It's so exciting to make a year-end list full of new artists and new projects by established artists. I'm not saying these are the best albums of the year, just the ones I liked the best.
- Jonsi Go
- Clem Snide Meat of Life
- Sleigh Bells Treats
I wrote about these three albums earlier in the year, and every single one of them held up. The Jonsi album offers more up for discovery each time I listen; Clem Snide still makes me feel like I'm the only girl in the room; and the Sleigh Bells concert was the most physically exciting and aggressive I've been to since I saw Rage Against the Machine.
- Jenny and Johnny I’m Having Fun Now
- Best Coast Crazy for You
Two shimmering, California-esque gestures to 60s girl groups. Jenny and Johnny's (that's Jenny Lewis of Rilo Kiley and Jonathan Rice) up-beat sound belies the economic and emotional turmoil evident in the lyrics, while Best Coast's sung sighs for loves lost or not yet gained is no less delightful for its lack of lyrical depth.

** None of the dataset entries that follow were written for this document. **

Relaxed structures: RbKCu4Cl4I2

Biaxial strain was applied to RbKCu4Cl4I2 in the (100) plane. Positive strain is tensile. Indices refer to the conventional cell of the ordered crystal (Pm). The atoms and the rest of the lattice relaxed, so that the only stress is the imposed one.

RbKCu4Cl4I2 (Pm), +1.5% biaxial strain in the (100) plane, relaxed in HSE06 (VASP):
{"group": "Pm", "cell": {"a": 7.28, "b": 5.535, "c": 9.172, "beta": 112.18}, "sites": [["Cl", "1a", 0.1064, 0, 0.7129], ["Cl", "1a", 0.5956, 0, 0.3611], ["Cl", "1b", 0.3892, 0.5, 0.633], ["Cl", "1b", 0.8986, 0.5, 0.2826], ["Cu", "2c", 0.3865, 0.2518, 0.8442], ["Cu", "2c", 0.6167, 0.2495, 0.1569], ["I", "1a", 0.7206, 0, 0.9496], ["I", "1b", 0.2807, 0.5, 0.0492], ["K", "1a", 0.1749, 0, 0.3954], ["Rb", "1b", 0.8277, 0.5, 0.614]]}

RbKCu4Cl4I2 (Pm), +1.5% biaxial strain in the (100) plane, relaxed in PBEsol (GPAW):
{"group": "Pm", "cell": {"a": 7.163, "b": 5.281, "c": 8.822, "beta": 111.76}, "sites": [["Cl", "1a", 0.105, 0, 0.7171], ["Cl", "1a", 0.6045, 0, 0.3687], ["Cl", "1b", 0.3803, 0.5, 0.6251], ["Cl", "1b", 0.901, 0.5, 0.2797], ["Cu", "2c", 0.3905, 0.2521, 0.8505], ["Cu", "2c", 0.6132, 0.2495, 0.1502], ["I", "1a", 0.7325, 0, 0.9387], ["I", "1b", 0.2692, 0.5, 0.0603], ["K", "1a", 0.1758, 0, 0.3913], ["Rb", "1b", 0.8242, 0.5, 0.6178]]}

RbKCu4Cl4I2 (Pm), +1.5% biaxial strain in the (100) plane, relaxed in r2SCAN (VASP):
{"group": "Pm", "cell": {"a": 7.296, "b": 5.335, "c": 8.855, "beta": 111.94}, "sites": [["Cl", "1a", 0.1095, 0, 0.7157], ["Cl", "1a", 0.6054, 0, 0.3706], ["Cl", "1b", 0.3805, 0.5, 0.6231], ["Cl", "1b", 0.8966, 0.5, 0.2807], ["Cu", "2c", 0.3907, 0.2539, 0.8499], ["Cu", "2c", 0.6123, 0.2488, 0.1506], ["I", "1a", 0.7263, 0, 0.9379], ["I", "1b", 0.2745, 0.5, 0.0612], ["K", "1a", 0.176, 0, 0.387], ["Rb", "1b", 0.8253, 0.5, 0.6228]]}

RbKCu4Cl4I2 (Pm), +3% biaxial strain in the (100) plane, relaxed in HSE06 (VASP):
{"group": "Pm", "cell": {"a": 7.168, "b": 5.617, "c": 9.295, "beta": 112.58}, "sites": [["Cl", "1a", 0.2472, 0, 0.6392], ["Cl", "1a", 0.3844, 0, 0.2834], ["Cl", "1b", 0.6054, 0.5, 0.712], ["Cl", "1b", 0.7627, 0.5, 0.3556], ["Cu", "2c", 0.4579, 0.2465, 0.8462], ["Cu", "2c", 0.5402, 0.2523, 0.1552], ["I", "1a", 0.7684, 0, 0.0439], ["I", "1b", 0.2296, 0.5, 0.9556], ["K", "1b", 0.2266, 0.5, 0.3971], ["Rb", "1a", 0.7795, 0, 0.6104]]}

RbKCu4Cl4I2 (Pm), +3% biaxial strain in the (100) plane, relaxed in PBEsol (GPAW):
{"group": "Pm", "cell": {"a": 7.053, "b": 5.359, "c": 8.953, "beta": 112.24}, "sites": [["Cl", "1a", 0.1035, 0, 0.7166], ["Cl", "1a", 0.6034, 0, 0.3633], ["Cl", "1b", 0.381, 0.5, 0.6307], ["Cl", "1b", 0.9029, 0.5, 0.2802], ["Cu", "2c", 0.3911, 0.2534, 0.852], ["Cu", "2c", 0.6131, 0.2483, 0.149], ["I", "1a", 0.7369, 0, 0.944], ["I", "1b", 0.2651, 0.5, 0.0552], ["K", "1a", 0.1727, 0, 0.3947], ["Rb", "1b", 0.8263, 0.5, 0.6133]]}

RbKCu4Cl4I2 (Pm), +3% biaxial strain in the (100) plane, relaxed in r2SCAN (VASP):
{"group": "Pm", "cell": {"a": 7.184, "b": 5.414, "c": 8.986, "beta": 112.3}, "sites": [["Cl", "1a", 0.1087, 0, 0.7162], ["Cl", "1a", 0.6048, 0, 0.3658], ["Cl", "1b", 0.3805, 0.5, 0.6286], ["Cl", "1b", 0.8973, 0.5, 0.28], ["Cu", "2c", 0.3914, 0.2557, 0.8521], ["Cu", "2c", 0.612, 0.2457, 0.1489], ["I", "1a", 0.7304, 0, 0.942], ["I", "1b", 0.2712, 0.5, 0.057], ["K", "1a", 0.1731, 0, 0.3908], ["Rb", "1b", 0.8271, 0.5, 0.6178]]}

RbKCu4Cl4I2 (Pm), +4.5% biaxial strain in the (100) plane, relaxed in HSE06 (VASP):
{"group": "Pm", "cell": {"a": 7.054, "b": 5.699, "c": 9.291, "beta": 110.97}, "sites": [["Cl", "1a", 0.2509, 0, 0.6458], ["Cl", "1a", 0.3845, 0, 0.2844], ["Cl", "1b", 0.6046, 0.5, 0.7107], ["Cl", "1b", 0.7596, 0.5, 0.3499], ["Cu", "2c", 0.4577, 0.2467, 0.8479], ["Cu", "2c", 0.5406, 0.2528, 0.154], ["I", "1a", 0.7679, 0, 0.0383], ["I", "1b", 0.2301, 0.5, 0.962], ["K", "1b", 0.2324, 0.5, 0.3976], ["Rb", "1a", 0.7733, 0, 0.6075]]}

RbKCu4Cl4I2 (Pm), +4.5% biaxial strain in the (100) plane, relaxed in PBEsol (GPAW):
{"group": "Pm", "cell": {"a": 6.94, "b": 5.437, "c": 9.054, "beta": 112.27}, "sites": [["Cl", "1a", 0.254, 0, 0.636], ["Cl", "1a", 0.3759, 0, 0.2805], ["Cl", "1b", 0.6139, 0.5, 0.7164], ["Cl", "1b", 0.7562, 0.5, 0.3585], ["Cu", "2c", 0.4616, 0.2448, 0.8534], ["Cu", "2c", 0.5353, 0.2535, 0.148], ["I", "1a", 0.7894, 0, 0.0503], ["I", "1b", 0.2079, 0.5, 0.9493], ["K", "1b", 0.2287, 0.5, 0.3974], ["Rb", "1a", 0.7802, 0, 0.609]]}

RbKCu4Cl4I2 (Pm), +4.5% biaxial strain in the (100) plane, relaxed in r2SCAN (VASP):
{"group": "Pm", "cell": {"a": 7.077, "b": 5.493, "c": 9.117, "beta": 112.79}, "sites": [["Cl", "1a", 0.108, 0, 0.7167], ["Cl", "1a", 0.6032, 0, 0.3605], ["Cl", "1b", 0.3808, 0.5, 0.6336], ["Cl", "1b", 0.8988, 0.5, 0.2805], ["Cu", "2c", 0.3926, 0.2579, 0.8534], ["Cu", "2c", 0.612, 0.2442, 0.1474], ["I", "1a", 0.7347, 0, 0.9471], ["I", "1b", 0.2677, 0.5, 0.0523], ["K", "1a", 0.169, 0, 0.3944], ["Rb", "1b", 0.8287, 0.5, 0.6133]]}

RbKCu4Cl4I2 (Pm), +4.5% biaxial strain in the (100) plane, other dimensions held, relaxed in HSE06 (VASP):
{"group": "Pm", "cell": {"a": 7.438, "b": 5.699, "c": 9.443, "beta": 112.44}, "sites": [["Cl", "1a", 0.1177, 0, 0.7107], ["Cl", "1a", 0.5842, 0, 0.3496], ["Cl", "1b", 0.4014, 0.5, 0.6445], ["Cl", "1b", 0.8856, 0.5, 0.2838], ["Cu", "2c", 0.3891, 0.2516, 0.8442], ["Cu", "2c", 0.6128, 0.2498, 0.1567], ["I", "1a", 0.7133, 0, 0.9576], ["I", "1b", 0.2862, 0.5, 0.0409], ["K", "1a", 0.1754, 0, 0.3982], ["Rb", "1b", 0.8325, 0.5, 0.6128]]}

RbKCu4Cl4I2 (Pm), +4.5% biaxial strain in the (100) plane, other dimensions held, relaxed in PBEsol (GPAW):
{"group": "Pm", "cell": {"a": 7.311, "b": 5.437, "c": 9.083, "beta": 112.15}, "sites": [["Cl", "1a", 0.1129, 0, 0.7182], ["Cl", "1a", 0.5985, 0, 0.357], ["Cl", "1b", 0.3879, 0.5, 0.6367], ["Cl", "1b", 0.8919, 0.5, 0.2779], ["Cu", "2c", 0.3909, 0.2528, 0.8524], ["Cu", "2c", 0.6115, 0.2498, 0.148], ["I", "1a", 0.7233, 0, 0.9441], ["I", "1b", 0.2763, 0.5, 0.0543], ["K", "1a", 0.1783, 0, 0.3993], ["Rb", "1b", 0.8259, 0.5, 0.6115]]}

RbKCu4Cl4I2 (Pm), +4.5% biaxial strain in the (100) plane, other dimensions held, relaxed in r2SCAN (VASP):
{"group": "Pm", "cell": {"a": 7.433, "b": 5.493, "c": 9.117, "beta": 112.23}, "sites": [["Cl", "1a", 0.1174, 0, 0.7178], ["Cl", "1a", 0.6001, 0, 0.3589], ["Cl", "1b", 0.387, 0.5, 0.6344], ["Cl", "1b", 0.888, 0.5, 0.2783], ["Cu", "2c", 0.392, 0.2548, 0.8524], ["Cu", "2c", 0.6098, 0.2499, 0.1478], ["I", "1a", 0.7185, 0, 0.9434], ["I", "1b", 0.2799, 0.5, 0.055], ["K", "1a", 0.1786, 0, 0.3956], ["Rb", "1b", 0.827, 0.5, 0.6161]]}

- Mumford & Sons Sigh No More
This album of hopeful Americana performed by a band of Brits took a while to grow on me, but then suddenly I was hooked.
- A Broken Consort Crow Autumn
- David Karsten Daniels and Fight the Big Bull I Mean to Live Here Still
I once gave my students the assignment of making a soundtrack to their lives. They all made playlists that were very of this moment - who they are right now - but it got me thinking what I want the soundtrack of my future to sound like. Neither of these albums were out when I made my list, but they would have been featured prominently had they been. I love their sound that manages to be both discordant and symphonic.
- LCD Soundsystem This is Happening
James Murphy is still sounding fresh and inventive four albums in.
- John Legend and the Roots Wake Up
Oddly the only political album on my list this year, Wake Up's mines lesser-known soul music from the 60s and early 70s for social justice songs that resonate for the second decade of the 21st century.